Give the count of lines in the records below that contain "trigonal", with no other words.

[Collected data]
┄┄┄┄┄┄┄┄┄┄
crystal & symmetry & theory & remark & result \\
\hline
orthorhombic As$_4$HfLa$_3$ & Cmmm & r2SCAN+rVV10 & - & unscreened Drude plasma frequency ħω_p 3.49 eV; energy of the lowest-lying plasmon 0.93 eV; transparency window width above the plasmon energy 0.16 eV; absorptance averaged over the solar spectrum in the opaque limit 62 %; fraction of daylight transmitted by a 10-nm-thick film 38 %; hyperbolic window width 0.00 eV \\
orthorhombic FeO$_3$S & Pnma & r2SCAN+U & - & ΔH$_f$ -1.42 eV/atom \\
monoclinic I$_6$O$_{18}$Pr$_2$ & P2$_1$/c & r2SCAN & - & energy spacing of the two uppermost valence bands 0.00 eV \\
monoclinic Mg$_2$NiO$_8$Ta$_2$ & C2/c & r2SCAN+U & - & hole effective mass along the c axis 1.7 m0; m$_h$* along b 5.4 m0; hole effective mass along [100] 14 m0 \\
Sc2AlMoO6 & R3 & r2SCAN+U & - & ΔH$_f$ -3.25 eV/atom \\
orthorhombic Au$_5$GaMn & Cmcm & r2SCAN & - & calculated bandgap energy 0.00 eV \\
orthorhombic ordered Sr$_{0.5}$Ca$_{0.5}$Pt$_5$ & Pmmm & r2SCAN & - & plasma energy 4.78 eV; root mean square (RMS) electron velocity on the Fermi surface 5.59 ×10⁵ m/s; λ × ρ$_0$ 12.8 ×10⁻¹⁶ Ω m²; lowest free-carrier plasma energy 4.41 eV; maximum plasma energy ħω_p 5.40 eV; ρ × λ (best axis) 9.46 ×10⁻¹⁶ Ω m² \\
cubic CuLa$_2$Ru & Fm$\bar{3}$m & r2SCAN & - & mean net atomic charge of La from Bader analysis 1.21 e; mean net atomic charge of Ru from Bader analysis -1.58 e; mean net atomic charge of Cu from Bader analysis -0.83 e \\
K3MgPu2O9 & P-3m1 & HSE06 & - & calculated bandgap energy 2.26 eV \\
tetragonal F$_2$I$_2$K$_2$Pb & I4/mmm & HSE06 & - & calculated bandgap energy 3.90 eV \\
orthorhombic AgAu$_2$ & Cmcm & r2SCAN & - & ΔH$_f$ -0.06 eV/atom \\
tetragonal B$_2$Ce$_3$N$_3$Ni$_2$ & I4/mmm & r2SCAN & - & color coordinate L* 69; colour parameter a* -1; b* (CIELAB color) 2; metric chroma C*$_{ab}$ 3 \\
Ca4Ni3C5 & C2/m & r2SCAN & - & DOS at E$_F$ 0.20 per eV per atom \\
tetragonal MnO$_8$Se$_2$Zn & I$\bar{4}$m2 & HSE06 & - & maximum magnitude of the atomic-sphere moment μ(Mn) 4.34 μ_B \\
K2IrF6 & P-3m1 & r2SCAN & - & closest Ir–F contact distance 1.95 Å; closest K–F contact distance 2.79 Å \\
rhombohedral AgSnTe$_2$ & R$\bar{3}$m & r2SCAN+rVV10 & - & Te 5s-band center vs. E$_F$ (occupied states) -11.33 eV; Te 5p PDOS per atom integrated over occupied states 4.4; Te 5p-band center vs. E$_F$ (occupied states) -2.88 eV \\
rhombohedral CuRu$_2$Sc$_4$Zn & R$\bar{3}$m & r2SCAN & - & Re(ε) at 633 nm 1.9; absorptive part ε$_2$ of the complex permittivity for 633 nm light 13 \\
Zr2Al3 & Fdd2 & r2SCAN & metallic, and in good metals electrons carry most of the heat & carrier thermal conductivity at room temperature according to the Wiedemann–Franz law 21 W/mK; K/G 1.53; longitudinal sound velocity v$_L$ 6.77 km/s; shear-wave speed c$_s$ 4.00 km/s; average acoustic velocity 4.44 km/s; Debye temperature 498 K; glass limit of κ$_{lat}$ 1.2 W/mK \\
Gd2(CN2)NCl & Cmmm & r2SCAN shifted to the HSE06 gap & - & long-wavelength refractive index 2.20; ε$_{inf}$ 4.83; refractive index at a wavelength of 589 nm 2.28; long-wavelength Δn 0.129; birefringence Δn at 589 nm 0.140; Abbe number (ν$_d$) 20 \\
orthorhombic Sn$_7$Y$_3$ & Cmmm & r2SCAN & - & DOS(E$_F$) (with SOC) 0.33 per eV per atom \\
hexagonal HfPtRh & P6$_3$/mmc & r2SCAN & - & mean net atomic charge of Hf from Bader analysis 1.85 e; mean net atomic charge of Rh from Bader analysis -0.88 e; mean net atomic charge of Pt from Bader analysis -0.96 e \\
Ba2PtSn3 & Pmm2 & r2SCAN & - & Sn 5p PDOS per atom integrated over occupied states 3.2; Sn 5p-band center vs. E$_F$ (occupied states) -2.32 eV \\
CaAlB3O7 & Cmme & r2SCAN & - & energy spacing of the two uppermost valence bands 0.06 eV \\
triclinic C$_{22}$H$_{12}$Br$_4$FeO$_2$S$_{16}$ & P1 & r2SCAN+rVV10 & - & Fe 3d PDOS per atom integrated over occupied states 6.1; Fe 3d-band center vs. E$_F$ (occupied states) -5.30 eV; H 1s PDOS per atom integrated over occupied states 0.6; H 1s-band center vs. E$_F$ (occupied states) -7.11 eV; C 2p PDOS per atom integrated over occupied states 2.5; C 2p-band center vs. E$_F$ (occupied states) -6.55 eV \\
rhombohedral NiPd$_3$Sb$_8$ & R$\bar{3}$ & r2SCAN & - & Sb 5p PDOS per atom integrated over occupied states 3.3; Sb 5p-band center vs. E$_F$ (occupied states) -3.08 eV \\
ScZn4Al & C2/m & r2SCAN & - & unscreened Drude plasma frequency ħω_p 5.91 eV; lowest of the three principal unscreened plasma energies 5.32 eV; energy of the lowest-lying plasmon 13.93 eV; quasi-static Q$_{LSPR}$ (−ε$_1$/ε$_2$) at 633 nm 0.13; absorptance averaged over the solar spectrum in the opaque limit 36 %; fraction of daylight transmitted by a 10-nm-thick film 18 % \\
C33H34BLiN2O6 & P1 & r2SCAN+rVV10 & - & electron density-of-states effective mass 10 m0; effective density of states for electrons at room temperature 7.9e+20 per cm³; CB1–CB2 separation 0.46 eV; hole effective mass 13 m0; hole DOS mass m$_{dh}$ 8.0 m0; effective density of states in the valence band at room temperature 5.6e+20 per cm³ \\
tetragonal Au$_2$BaGaZn & I$\bar{4}$m2 & r2SCAN & - & Ba 5p PDOS per atom integrated over occupied states 6.0; Ba 5p-band center vs. E$_F$ (occupied states) -13.66 eV; Au 5d PDOS per atom integrated over occupied states 9.7; Au 5d-band center vs. E$_F$ (occupied states) -4.83 eV; Zn 3d PDOS per atom integrated over occupied states 10; Zn 3d-band center vs. E$_F$ (occupied states) -7.56 eV \\
Pd6ZnSb & P4/mmm & r2SCAN & - & volume per atom 15.4 Å^3/atom \\
orthorhombic P$_2$Se$_6$Ti & Fdd2 & r2SCAN+rVV10 & - & compression modulus 13 GPa \\
orthorhombic Ni$_2$RhY$_6$ & Immm & r2SCAN & - & mean net atomic charge of Y from Bader analysis 1.10 e; mean net atomic charge of Ni from Bader analysis -1.87 e; mean net atomic charge of Rh from Bader analysis -2.85 e \\
monoclinic HgNpO$_8$Te$_2$ & C2/m & r2SCAN+rVV10 & - & CBM effective mass 4.70 m0 \\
DFT results

Crystal; Symmetry; Functional; Modulus of rigidity (G) [GPa]; Elastic modulus (E) [GPa]; Poisson's coefficient ν; Density [g/cm^3]; Bulk modulus B [GPa]; AU; observed
ZrTa2Nb3; P4/mmm, tetragonal; DFT (r2SCAN); 38.2; 106; 0.39; 10.8; 155; 0.28; -
FeNi4Pt3; Immm; DFT (r2SCAN); 96.3; 253; 0.31; 14.3; 227; 0.50; -
Ag5In; C2/m, monoclinic; DFT (r2SCAN); 25.4; 70.2; 0.38; 10.1; 97.0; 2.2; -
NbW2; P-3m1, trigonal; DFT (r2SCAN); 110; 292; 0.32; 15.5; 269; 0.19; -
C12H12F4O8Zn; P-1; r2SCAN+rVV10; 9.8; 24.6; 0.26; 2.00; 14.9; 3.7; -
Rb2AgBr3; Pnma, orthorhombic; r2SCAN+rVV10; 7.9; 20.7; 0.31; 4.24; 18.1; 0.43; bulk modulus = 17.5 GPa (single crystal, 293 K, single-crystal X-ray diffraction in a diamond anvil cell)
BaIrPtGe2; I-4m2, tetragonal; DFT (r2SCAN); 43.0; 109; 0.27; 10.1; 72.8; 0.88; -
CaNiCu; Imma, orthorhombic; DFT (r2SCAN); 36.8; 96.9; 0.32; 5.67; 87.7; 0.28; -
AuIn5Se8; F-43m; r2SCAN+rVV10; 15.8; 43.8; 0.39; 6.39; 65.8; 3.1; -
Sc4BiSbSe2; P2/m, monoclinic; DFT (r2SCAN); 45.8; 114; 0.25; 5.98; 74.7; 0.76; -
CrMnFeGe; F-43m; DFT (r2SCAN); 64.2; 166; 0.30; 7.74; 136; 3.7; -
ScIr2Ga; P4/mmm, tetragonal; DFT (r2SCAN); 75.9; 203; 0.34; 13.8; 207; 1.4; -
La3Ru2B2N3; I4/mmm, tetragonal; DFT (r2SCAN); 66.0; 175; 0.33; 7.60; 167; 0.29; -
NiSb3(PO4)6; R3, rhombohedral; r2SCAN+U; 48.4; 119; 0.23; 3.76; 72.3; 0.32; -
ScIr7; Fm-3m; DFT (r2SCAN); 201; 499; 0.24; 19.9; 323; 0.26; -
Sr2GaAlS5; Cmc21, orthorhombic; DFT (r2SCAN); 28.2; 71.8; 0.27; 3.59; 51.3; 0.99; -
C10H20Cl2CuN4O10; P-1, triclinic; r2SCAN+rVV10; 8.0; 21.3; 0.33; 1.90; 17.7; 3.0; -
W3NiB3; Cmcm, orthorhombic; DFT (r2SCAN); 214; 535; 0.25; 14.8; 352; 0.14; -
IrIn2Sn; Cmcm, orthorhombic; DFT (r2SCAN); 35.4; 95.1; 0.34; 10.6; 97.5; 1.0; -
Mn2GeSe4; I-4, tetragonal; r2SCAN+rVV10; 18.0; 46.8; 0.30; 4.80; 38.5; 1.1; Mn2GeSe4 (orthorhombic): density = 5.062 g/cm³ (X-ray density from lattice parameters)
Ba3Bi2MgO9; P-3m1, trigonal; DFT (r2SCAN); 75.3; 186; 0.23; 7.47; 116; 0.04; -
Ti4MoC4N; R-3m, rhombohedral; DFT (r2SCAN); 208; 503; 0.21; 5.79; 289; 0.03; -
Zr6PdZn5; Immm, orthorhombic; DFT (r2SCAN); 37.0; 100; 0.36; 7.35; 117; 1.6; -
Ba2UO2(PO4)2; P-1; DFT (r2SCAN); 20.6; 53.9; 0.31; 5.12; 39.6; 2.4; -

LaRuCuSn2 [P4/nmm] / r²SCAN / mean atomic volume 21.9 Å^3/atom
Ga2AsP (0.7 µm, 5e15 cm⁻³ doping) / band-to-band tunnelling in the simulated diode, from HSE06-matched PBE bands (remark: an upper limit) / log10 of the tunneling current density at breakdown -20 A/cm²
TiP [Fm-3m], no spin / r²SCAN / formation enthalpy -1.22 eV atom⁻¹ [observed: TiP (hexagonal, P63/mmc): formation enthalpy = -283 kJ/mol (298 K)]
Be2 Se5 Zn3 [C2] / HSE06 / mean atomic volume 20.5 Å^3/atom
Y2Co2Ga [Immm] / r²SCAN / mean atomic volume 18.9 Å^3/atom
BaAs4O6Te [P6/mmm] / optB86b-vdW / calculated E_g 0.83 eV
tantalum oxide nitride [Pnma] / HSE06 / calculated E_g 3.24 eV [observed: TaON (P21/c): band gap = 2.4 eV]
Au2 Sn1 Zr1 [Fm-3m] / r²SCAN / mean atomic volume 20.0 Å^3/atom
Br1 F5 Y2 [P-3] / r²SCAN / total magnetic moment per atom 0.00 μ_B/atom
K7LiSc8Cl16F16 [Fmm2] / HSE06 / total magnetic moment per atom 0.00 μ_B/atom
zinc-doped GaP with a dopant concentration of 10^17.45 cm⁻³, annealed at 550 °C after growth at 550 °C, an anion share of 0.8 and a hydrogen partial pressure of 10^−1 bar / VASP (PBEsol) / common logarithm of the number of holes per cubic centimeter 17.40 / supersaturation in energy terms -0.574 eV
600 °C-grown Ge_(1−x)Si_x:Ga (x = 10%, Ga concentration 10^20.11 cm⁻³) / our DFT code (r2SCAN) (remark: an upper limit) / base-10 logarithm of the compensating charge per cubic centimeter 12
Ag1 Lu1 S2 [I41md] / r²SCAN / density ρ 6.85 g/cm^3 / energy above the convex hull of competing phases 22 meV per atom / atomisation energy per atom 4.77 eV atom⁻¹
Pd on Pd(100), at 710 K and 100 ML/s / PBE hop and exchange barriers with kinetic Monte Carlo / atoms exchanged into the seed 0.0 %
BaAg2As2 [I4/mmm], (103) surface / PBE / specific surface energy 0.31 J/m2
Al1 Zr3(111) slab [Pm-3m] / PBE / specific surface energy 1.70 J/m2
SmPdZn [P-62m] / r²SCAN / mean atomic volume 20.2 Å^3/atom
La2ThN3 [P-3m1], (01-12) surface / PBE / specific surface energy 0.73 J/m2
B1 O3 Tl1(10-14) slab [R-3c] / band alignment in G0W0 (on r2SCAN's bands) / ionization energy (G0W0) 8.22 eV / electron affinity χ at the G_0W_0 level 5.61 eV
As2 Sn1 Sr1 [I4/mcm] / PBEsol, harmonic / minimum PBEsol ω_opt at Γ (< 0 if imaginary) 56 1/cm / highest Γ-point phonon frequency without LO-TO splitting (PBEsol) 217 1/cm / minimum phonon wavenumber over wave vectors that double the unit cell (DFT-PBEsol, negative when imaginary) 38 1/cm / most negative phonon frequency (PBEsol, 0 if no imaginary modes) 0 1/cm / ω_max (PBEsol phonons) 217 1/cm / centroid of the PBEsol phonon density of states 124 1/cm
As1 Lu1 Pd1 [P-62m] / HSE06 / calculated E_g 0.00 eV
LuBi2O4I [P4/mmm] / r²SCAN / total magnetic moment per atom 0.00 μ_B/atom
La1 Y1(0001) slab [P63/mmc] / PBE / specific surface energy 0.84 J/m2
La2Co [Pnnm] / PBE / total magnetic moment per atom 0.00 μ_B/atom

Computed values

compound & symmetry & case & functional & remark & result \\
\hline
Y₄Ru₂Ag & - & thin (0001)-oriented layer, about 8 Å thick, orientation given in the ordered crystal's axes, with lanthanum in place of the outermost yttrium & hybrid DFT (HSE06) & - & mean density of states in a window of roughly ±0.2 eV centred on E_F 0.405 states/eV per atom \\
monoclinic Hf₂Se₃Te & P2/m & - & B3LYP & - & calculated largest energy gap near the Fermi level 0.379 eV; calculated highest occupied to lowest unoccupied eigenvalue gap 0.379 eV \\
tetragonal Mn₄Fe₂GeSi & P4̄m2 & - & DFT (PBEsol) & doubtful & cell length a 3.959 angstrom; lattice parameter c 5.610 angstrom; density 8.159 g/cm³; avg. NN distance r_NN 2.419 angstrom; mean separation ⟨d⟩ between germanium and its 8 closest neighbors 2.441 angstrom \\
monoclinic NbW₃Ni₄Ge₄ & Pm & - & r2SCAN-L & doubtful: it includes the strain energy of another functional's geometry & formation energy referenced to the Pnma phases of NbNiGe and WNiGe -8.948 meV atom⁻¹ \\
triclinic MoTlOI₄ & P1 & - & HISS & not the ground state & highest spin moment of any atom 0.541 μ_B \\
tetragonal HfTi₄C₅ & I4/m & (001)-oriented surface, 8.7 Å slab & r2SCAN+D3(BJ)+SOC & - & work function 4.3 eV \\
rhombohedral Zr₂WTi₂C₅ & R3m & - & SOGGA & - & mean density of states in a window of roughly ±0.4 eV centred on E_F 0.263 states/eV per atom \\
trigonal Ta₂Mo₂CN & P3̄m1 & - & DFT (r2SCAN) & - & cell length a 3.097 angstrom; lattice parameter c 9.434 angstrom \\
monoclinic Ba₃Ga₄Si₂ & C2/m & - & DFT (r2SCAN) & - & calculated VBM–CBM gap 0.0 eV \\
cubic CoNi₇ & Fm3̄m & point defect Cu_Ni (next to 12 Ni), substituted fraction x = 1/28 & r2SCAN+rVV10 & - & mean density of states in a window of roughly ±0.4 eV centred on E_F 1.038 states/eV per atom; spin polarisation in the vicinity of the Fermi level -73.68 %; net magnetic moment of the simulation cell (spin only) 27.39 μ_B; highest spin moment of any atom 1.965 μ_B \\
tetragonal Ag₂ZnIn & I4/mmm & (100)-oriented surface, 4.1 Å slab & GAM & doubtful: it includes the strain energy of another functional's geometry & surface energy σ 0.7 J m⁻² \\
rhombohedral tristrontium dibismuthide (Sr₃Bi₂) & R3̄c & (0001)-oriented surface, 10.8 Å slab & DFT (r2SCAN) & - & CBM depth below vacuum 1.8 eV \\
orthorhombic Hf₂InB₂ & Cmmm & (110)-oriented surface, 6.1 Å slab & MS0 & - & mean density of states in a window of roughly ±0.2 eV centred on E_F 0.489 states/eV per atom \\
rhombohedral CaLa₃Pt₈ & R3m & point defect V_Pt× (site 2 of 4), 48 atoms per supercell & DFT (r2SCAN) & - & mean density of states in a window of roughly ±0.4 eV centred on E_F 0.506 states/eV per atom \\
Ag4TeO5 & I4/m & (100) surface, 12.4 Å film & hybrid DFT (HSE06) & - & ionisation energy 6.7 eV \\
triclinic Pt₂Te₂Se₅S₃ & P1 & - & rVV10 & - & atomic volume 24 A^3/atom \\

Computed values

We ran PBEsol on a 2D sheet of ordered Sn0.5Ge0.5SSe (remark: doubtful) and found that its EA is 5.4 eV. We ran LDA on a 2D sheet of CoCl2 (biaxial in-plane strain ε = +3.6%) and found that its largest single-site spin moment (m_max) is 2.412 μB, its energy relative to the unstrained structure is 15.74 meV/atom and its average in-plane stress (tensile positive) is 1.877 N/m. When gamma-Bi2Sn2O7 ((001)-plane biaxial strain: +3%) is calculated with PBEsol, the mean atomic volume is 14 Å³ per atom. We ran r2SCAN+D3(BJ) on GaAl2B3N6 (Cm, No. 8) (remark: doubtful: it includes the strain energy of another functional's geometry) and found that its E_f is -0.9 eV per atom. When L12 Ni3Fe (Pm-3m) is calculated with rev-vdW-DF2, the mean atomic volume is 11 Å³ per atom. Experiment gives Ni3Fe (Pm-3m) a volume of 11.14 Å³/atom (diffraction). When LiBiZr2O6 (C2/m) is calculated with PBEsol, the a-axis length is 17.11 angstrom, the b-axis length is 3.702 angstrom, the length of lattice vector c is 11.27 angstrom, the mass density is 5.824 g/cm3, the mean nearest-neighbour distance is 2.004 angstrom and the cell angle beta (conventional cell) is 127.8 degrees. We ran r2SCAN on chalcopyrite MgSiN2 and found that its mean atomic volume is 11 Å³ per atom. When Hf2Ti2C3N (R3m) (at 6 GPa) is calculated with optB88-vdW, the mean atomic volume is 11 Å³ per atom.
Calculated properties

Crystal	Symmetry	Case	Theory	Highest power factor over relaxation time (300 K) [×10¹⁰ W/(m K² s)]	Highest power factor over relaxation time (600 K) [×10¹⁰ W/(m K² s)]	Highest power factor over relaxation time (900 K) [×10¹⁰ W/(m K² s)]
PtGeO4	C2/m	positive charge carriers (holes)	HSE06 + SOC	21	44	51
rubidium cadmium bromide (RbCdBr3)	Pnma	electron transport	HSE06 + SOC	2.4	6.4	11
Computed values

transition-state theory on optB88-vdW//r2SCAN+rVV10 (no better than guessing on published processes) run on bare Mo(110) versus methylated amorphous SiO2 (a model of SiOCH), with 2.8 Si-CH3 and 1.4 OH per nm², initial uptake of tricarbonyl(trimethylenemethane)ruthenium after the inhibitor bis(dimethylamino)dimethylsilane (100 Pa; a layer with a one-molecule gap in each cell wherever it stays, which leaves SiOCH with none), precursor at 10 Pa (remark: r2SCAN+rVV10 missed its lab check on sticking probabilities; first steps on ideal surfaces, not a film's selectivity; one patch of a glass that a learned potential made; the limits are for a further step that takes 1 s or no time; the slab may have a lower form; this approach missed its lab check on selectivity; uptake on Mo(110) may be too high; uptake on SiOCH may be too low) finished: lower limit of log10 of the uptake-rate ratio Mo(110)/SiOCH at 250 °C = 7.5, lower limit of log10 of the uptake-rate ratio Mo(110)/SiOCH at 350 °C = 7.0, upper bound on log10 of the uptake-rate ratio, Mo(110) to SiOCH, at 250 °C = 9.1, upper bound on log10 of the uptake-rate ratio, Mo(110) to SiOCH, at 350 °C = 10.5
┄┄┄┄┄┄┄┄┄┄
REPLY TO THE EXERCISE :: 3